Kids in school where i lice use the teachers first name

by Anonymous 1 year ago

I agree, I'm just a little puzzled how this is an "unpopular opinion"? I guess this depends on where you live, culture etc.? I was a kid in the 1980s and freely argued back to my parents, and expect the same from my own child. Of course there are things that the parents have to decide and will decide, but I've never felt "talking back" isn't allowed or that my view wouldn't be heard.

by Anonymous 1 year ago

I think it's a cultural thing. In some cultures you are expected to just obey and don't tell anyone what you think, even as an adult. Saying no to a request is an insult etc etc. In my country everybody between 4-104 years old will tell you what they think. If you like it or not.

by Anonymous 1 year ago

>In my country everybody between 4-104 years old will tell you what they think. If you like it or not. This sounds like a certain country, which we shall not name, but is famous for windmills and tulips.

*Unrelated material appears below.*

true, "kinetic_energy": "H 90%", "motion": "turns OH groups"}, {"frequency_cm-1": 979, "symmetry": "B2 (∥ b)", "relative_intensity": 0, "raman_active": true, "kinetic_energy": "H 68%, O 19%", "motion": "turns OH groups"}, {"frequency_cm-1": 984, "symmetry": "A1 (∥ c)", "relative_intensity": 1, "raman_active": true, "kinetic_energy": "H 57%, O 31%", "motion": "turns OH groups"}, {"frequency_cm-1": 986, "symmetry": "B2 (∥ b)", "relative_intensity": 22, "raman_active": true, "kinetic_energy": "O 73%, Si 23%", "motion": "stretches Si–O"}, {"frequency_cm-1": 989, "symmetry": "B2 (∥ b)", "relative_intensity": 9, "raman_active": true, "kinetic_energy": "O 51%, Si 36%", "motion": "stretches Si–O"}, {"frequency_cm-1": 990, "symmetry": "A2", "relative_intensity": null, "raman_active": true, "kinetic_energy": "H 68%, O 23%", "motion": "turns OH groups"}, {"frequency_cm-1": 992, "symmetry": "A2", "relative_intensity": null, "raman_active": true, "kinetic_energy": "O 47%, Si 35%, H 18%", "motion": "stretches Si–O"}, {"frequency_cm-1": 996, "symmetry": "B1 (∥ a)", "relative_intensity": 2, "raman_active": true, "kinetic_energy": "O 57%, Si 42%", "motion": "stretches Si–O"}, {"frequency_cm-1": 998, "symmetry": "A1 (∥ c)", "relative_intensity": 0, "raman_active": true, "kinetic_energy": "O 52%, H 31%, Si 17%", "motion": "stretches Si–O"}, {"frequency_cm-1": 1013, "symmetry": "B2 (∥ b)", "relative_intensity": 12, "raman_active": true, "kinetic_energy": "O 64%, Si 25%", "motion": "stretches Si–O"}, {"frequency_cm-1": 1021, "symmetry": "B1 (∥ a)", "relative_intensity": 4, "raman_active": true, "kinetic_energy": "O 64%, Si 32%", "motion": "stretches Si–O"}, {"frequency_cm-1": 1036, "symmetry": "A2", "relative_intensity": null, "raman_active": true, "kinetic_energy": "O 56%, Si 34%", "motion": "stretches Si–O"}, {"frequency_cm-1": 1058, "symmetry": "A1 (∥ c)", "relative_intensity": 17, "raman_active": true, "kinetic_energy": "O 54%, Si 42%", "motion": "stretches Si–O"}, {"frequency_cm-1": 1068, "symmetry": "B1 (∥ a)", "relative_intensity": 0, "raman_active": true, "kinetic_energy": "O 70%, Si 28%", "motion": "stretches Si–O"}, {"frequency_cm-1": 1074, "symmetry": "B2 (∥ b)", "relative_intensity": 0, "raman_active": true, "kinetic_energy": "O 65%, Si 28%", "motion": "stretches Si–O"}, {"frequency_cm-1": 1078, "symmetry": "A2", "relative_intensity": null, "raman_active": true, "kinetic_energy": "O 72%, Si 25%", "motion": "stretches Si–O"}, {"frequency_cm-1": 1107, "symmetry": "A1 (∥ c)", "relative_intensity": 0, "raman_active": true, "kinetic_energy": "O 84%, Si 15%", "motion": "stretches Si–O"}, {"frequency_cm-1": 1141, "symmetry": "A2", "relative_intensity": null, "raman_active": true, "kinetic_energy": "O 78%, Si 21%", "motion": "stretches Si–O"}, {"frequency_cm-1": 1142, "symmetry": "B2 (∥ b)", "relative_intensity": 5, "raman_active": true, "kinetic_energy": "O 76%, Si 23%", "motion": "stretches Si–O"}, {"frequency_cm-1": 1143, "symmetry": "B1 (∥ a)", "relative_intensity": 5, "raman_active": true, "kinetic_energy": "O 77%, Si 22%", "motion": "stretches Si–O"}, {"frequency_cm-1": 1266, "symmetry": "B2 (∥ b)", "relative_intensity": 0, "raman_active": true, "kinetic_energy": "H 95%", "motion": "turns OH groups"}, {"frequency_cm-1": 1270, "symmetry": "B1 (∥ a)", "relative_intensity": 0, "raman_active": true, "kinetic_energy": "H 94%", "motion": "turns OH groups"}, {"frequency_cm-1": 1270, "symmetry": "A1 (∥ c)", "relative_intensity": 4, "raman_active": true, "kinetic_energy": "H 95%", "motion": "turns OH groups"}, {"frequency_cm-1": 1272, "symmetry": "A2", "relative_intensity": null, "raman_active": true, "kinetic_energy": "H 94%", "motion": "turns OH groups"}, {"frequency_cm-1": 1659, "symmetry": "B1 (∥ a)", "relative_intensity": 0, "raman_active": true, "kinetic_energy": "H 94%", "motion": "bends H₂O groups"}, {"frequency_cm-1": 1661, "symmetry": "A1 (∥ c)", "relative_intensity": 0, "raman_active": true, "kinetic_energy": "H 94%", "motion": "bends H₂O groups"}, {"frequency_cm-1": 1663, "symmetry": "B2 (∥ b)", "relative_intensity": 3, "raman_active": true, "kinetic_energy": "H 94%", "motion": "bends H₂O groups"}, {"frequency_cm-1": 1668, "symmetry": "A2", "relative_intensity": null, "raman_active": true, "kinetic_energy": "H 94%", "motion": "bends H₂O groups"}, {"frequency_cm-1": 2524, "symmetry": "A1 (∥ c)", "relative_intensity": 0, "raman_active": true, "kinetic_energy": "H 92%", "motion": "stretches O–H"}, {"frequency_cm-1": 2549, "symmetry": "B2 (∥ b)", "relative_intensity": 100, "raman_active": true, "kinetic_energy": "H 92%", "motion": "stretches O–H"}, {"frequency_cm-1": 2576, "symmetry": "B1 (∥ a)", "relative_intensity": 45, "raman_active": true, "kinetic_energy": "H 92%", "motion": "stretches O–H"}, {"frequency_cm-1": 2600, "symmetry": "A2", "relative_intensity": null, "raman_active": true, "kinetic_energy": "H 92%", "motion": "stretches O–H"}, {"frequency_cm-1": 3280, "symmetry": "B1 (∥ a)", "relative_intensity": 0, "raman_active": true, "kinetic_energy": "H 94%", "motion": "stretches O–H"}, {"frequency_cm-1": 3285, "symmetry": "A1 (∥ c)", "relative_intensity": 48, "raman_active": true, "kinetic_energy": "H 94%", "motion": "stretches O–H"}, {"frequency_cm-1": 3285, "symmetry": "B2 (∥ b)", "relative_intensity": 11, "raman_active": true, "kinetic_energy": "H 94%", "motion": "stretches O–H"}, {"frequency_cm-1": 3297, "symmetry": "A2", "relative_intensity": null, "raman_active": true, "kinetic_energy": "H 94%", "motion": "stretches O–H"}, {"frequency_cm-1": 3658, "symmetry": "B2 (∥ b)", "relative_intensity": 7, "raman_active": true, "kinetic_energy": "H 94%", "motion": "stretches O–H"}, {"frequency_cm-1": 3659, "symmetry": "B1 (∥ a)", "relative_intensity": 0, "raman_active": true, "kinetic_energy": "H 94%", "motion": "stretches O–H"}, {"frequency_cm-1": 3660, "symmetry": "A1 (∥ c)", "relative_intensity": 21, "raman_active": true, "kinetic_energy": "H 94%", "motion": "stretches O–H"}, {"frequency_cm-1": 3663, "symmetry": "A2", "relative_intensity": null, "raman_active": true, "kinetic_energy": "H 94%", "motion": "stretches O–H"}]}, "ground_state": {"method": "r²SCAN", "program": "dft", "energy_above_hull_meV_per_atom": 0, "magnetic_order": "none"}, "notes_on_the_results": {"notes": ["The Born charges, as means over directions and each element's atoms, are 1.08 for Na, 0.67 for H, 3.15 for Si and −1.57 for O. A line's dipole needn't follow from the mean Born charges, since their principal values run from 0.25 to 2.07 for H and from −3.02 to −0.81 for O.", "A proton lies in a short hydrogen bond, which harmonic vibrations describe poorly."]}, "run_times": {"this_property": ["r²SCAN DFPT Γ-point phonons, permittivity and Born charges with their ground state (48 atoms, 24 k-points, further k-points of its own for the field's response): 4.5 min on 16 vCPUs (Intel Xeon)."]}}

It's not quite so bad here (Finland). A healthy lack of respect for authority, and hearing of opinions regardless of who they come from, are cornerstones of progress and happiness, as far as I'm concerned.

by Anonymous 1 year ago

I feel a little called out. And yes it is thát country. And it isn't as bad as everybody tells you on the internet. I think the country's where saying no to a request is considered rude, and you must dodge the question or stay vague instead of just saying no, will think it's bad over here. But the Scandinavian country's are somewhat the same in my opinion. But overall, apart from the directness, its not very hierarchal.

by Anonymous 1 year ago

Honestly, I just talk back anyways. I'm prepared to get into trouble for that. If I feel like the teacher doesn't show respect towards me, I won't show respect either.

by Anonymous 1 year ago

Finally, a valid reason to justify my teenage rebellion!

by Anonymous 1 year ago

Bruh, talking back is having attitude, not simply speaking back.